--- Work order ---
Nothing in the records may be changed; reproduce all of them.

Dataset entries
## rock-salt BaS [Fm-3m]
r2SCAN results
remark: without LO-TO splitting
highest zone-center phonon frequency: 146 cm-1
measured: highest zone-centre phonon = 150 cm⁻¹ (infrared reflection TO mode)

## tetragonal PtCoRuTa [P4mm]
PET-OMat-S (machine-learned potential) results
remark: without LO-TO splitting
highest zone-center phonon frequency: 186 cm-1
Calculated properties

* Ba2TlPCl2 (11-20) surface [P-6m2], film thickness 4.4 Å: DFT (PBEsol) ionization potential 2.89 eV
* BaVSn2F8 (010) surface [P-1], film thickness 16.5 Å: HSE06 hybrid DFT ionization potential 4.22 eV
* Pb3SnS4 [R-3m], (10-10) surface, 4.8 Å film: r2SCAN meta-GGA ionization potential 4.98 eV
* KZnP, (11-20) film, about 8 Å thick: r2SCAN meta-GGA ionization potential 3.97 eV
* CdSn2O2Br2, nitrogen atom occupying an oxygen lattice site in a sheet, doped with 16.7% nitrogen: DFT (PBEsol) ionization potential 5.63 eV
* KScSe2 [R3m], (11-20) surface, 9.8 Å film: HSE06 hybrid DFT ionization potential 4.80 eV
* MgZnO2 [Pna21], (100) surface, 14.1 Å film: r2SCAN meta-GGA ionization potential 5.71 eV
* KIO2F2 (potassium difluorodioxoiodate) [Pca2_1], (100) surface plane, film thickness 8.3 Å: HSE06 hybrid DFT ionization potential 7.37 eV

| compound | space group | system | theory | remark | electron effective mass [m_e] |
|---|---|---|---|---|---|
| SnSi3Ge4 | P-4m2 | -1.6% uniaxial strain parallel to [001] | GFN1-xTB (tight binding) | doubtful: the gap is so narrow that the bands may be inverted | 0.30 |
| CaZnC2O6 | R-3 | - | mBJ | - | 1.58 |
| strontium tin oxide | Cmmm | in the SrTiO3 lattice | GLLB-SC | - | 0.29 |
| Ge2Si3 | C2/m | +2.4% (001) biaxial strain, out-of-plane dimension fixed | PBEsol | - | 0.25 |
Simulation summary

Q: What does DFT-r2SCAN give for Y2ZnSi3 (Imm2)?
A: The compression modulus is 95 GPa.

Task: estimate the r2SCAN+rVV10 result for Ba2GeSe4 (P21/m).
Answer: compression modulus 31 GPa

Q: What does DFT-r2SCAN give for SrY2F8 (C2/m)?
A: The compression modulus is 90 GPa.

Q: What does DFT-r2SCAN give for Zr4Al2S (C2/m)?
A: The compression modulus is 119 GPa.

Task: estimate the r2SCAN+rVV10 result for BiGaTeO6 (P-31c).
Answer: compression modulus 155 GPa

Q: What does DFT-r2SCAN give for Ga2Al2TiO8 (C2/m)?
A: The compression modulus is 175 GPa.

Q: What does DFT-r2SCAN give for Ca2PbO4 (Pbam)?
A: The compression modulus is 118 GPa.

Task: estimate the r2SCAN+rVV10 result for Pt3Bi4Se2 (P31m).
Answer: compression modulus 58 GPa

Q: What does r2SCAN+rVV10 give for Ti2WGa (P4/mmm)?
A: The compression modulus is 164 GPa.

Task: estimate the r2SCAN+rVV10 result for Hf3AlO (Cmcm).
Answer: compression modulus 163 GPa

Q: What does DFT-r2SCAN give for LaRh3Sb2 (C2/m)?
A: The compression modulus is 138 GPa.

Q: What does r2SCAN+rVV10 give for Sr2H3I (P-3m1)?
A: The compression modulus is 37 GPa.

--- Exercise result ---
## rock-salt BaS [Fm-3m]
r2SCAN results
remark: without LO-TO splitting
highest zone-center phonon frequency: 146 cm-1
measured: highest zone-centre phonon = 150 cm⁻¹ (infrared reflection TO mode)

## tetragonal PtCoRuTa [P4mm]
PET-OMat-S (machine-learned potential) results
remark: without LO-TO splitting
highest zone-center phonon frequency: 186 cm-1
Calculated properties

* Ba2TlPCl2 (11-20) surface [P-6m2], film thickness 4.4 Å: DFT (PBEsol) ionization potential 2.89 eV
* BaVSn2F8 (010) surface [P-1], film thickness 16.5 Å: HSE06 hybrid DFT ionization potential 4.22 eV
* Pb3SnS4 [R-3m], (10-10) surface, 4.8 Å film: r2SCAN meta-GGA ionization potential 4.98 eV
* KZnP, (11-20) film, about 8 Å thick: r2SCAN meta-GGA ionization potential 3.97 eV
* CdSn2O2Br2, nitrogen atom occupying an oxygen lattice site in a sheet, doped with 16.7% nitrogen: DFT (PBEsol) ionization potential 5.63 eV
* KScSe2 [R3m], (11-20) surface, 9.8 Å film: HSE06 hybrid DFT ionization potential 4.80 eV
* MgZnO2 [Pna21], (100) surface, 14.1 Å film: r2SCAN meta-GGA ionization potential 5.71 eV
* KIO2F2 (potassium difluorodioxoiodate) [Pca2_1], (100) surface plane, film thickness 8.3 Å: HSE06 hybrid DFT ionization potential 7.37 eV

| compound | space group | system | theory | remark | electron effective mass [m_e] |
|---|---|---|---|---|---|
| SnSi3Ge4 | P-4m2 | -1.6% uniaxial strain parallel to [001] | GFN1-xTB (tight binding) | doubtful: the gap is so narrow that the bands may be inverted | 0.30 |
| CaZnC2O6 | R-3 | - | mBJ | - | 1.58 |
| strontium tin oxide | Cmmm | in the SrTiO3 lattice | GLLB-SC | - | 0.29 |
| Ge2Si3 | C2/m | +2.4% (001) biaxial strain, out-of-plane dimension fixed | PBEsol | - | 0.25 |
Simulation summary

Q: What does DFT-r2SCAN give for Y2ZnSi3 (Imm2)?
A: The compression modulus is 95 GPa.

Task: estimate the r2SCAN+rVV10 result for Ba2GeSe4 (P21/m).
Answer: compression modulus 31 GPa

Q: What does DFT-r2SCAN give for SrY2F8 (C2/m)?
A: The compression modulus is 90 GPa.

Q: What does DFT-r2SCAN give for Zr4Al2S (C2/m)?
A: The compression modulus is 119 GPa.

Task: estimate the r2SCAN+rVV10 result for BiGaTeO6 (P-31c).
Answer: compression modulus 155 GPa

Q: What does DFT-r2SCAN give for Ga2Al2TiO8 (C2/m)?
A: The compression modulus is 175 GPa.

Q: What does DFT-r2SCAN give for Ca2PbO4 (Pbam)?
A: The compression modulus is 118 GPa.

Task: estimate the r2SCAN+rVV10 result for Pt3Bi4Se2 (P31m).
Answer: compression modulus 58 GPa

Q: What does r2SCAN+rVV10 give for Ti2WGa (P4/mmm)?
A: The compression modulus is 164 GPa.

Task: estimate the r2SCAN+rVV10 result for Hf3AlO (Cmcm).
Answer: compression modulus 163 GPa

Q: What does DFT-r2SCAN give for LaRh3Sb2 (C2/m)?
A: The compression modulus is 138 GPa.

Q: What does r2SCAN+rVV10 give for Sr2H3I (P-3m1)?
A: The compression modulus is 37 GPa.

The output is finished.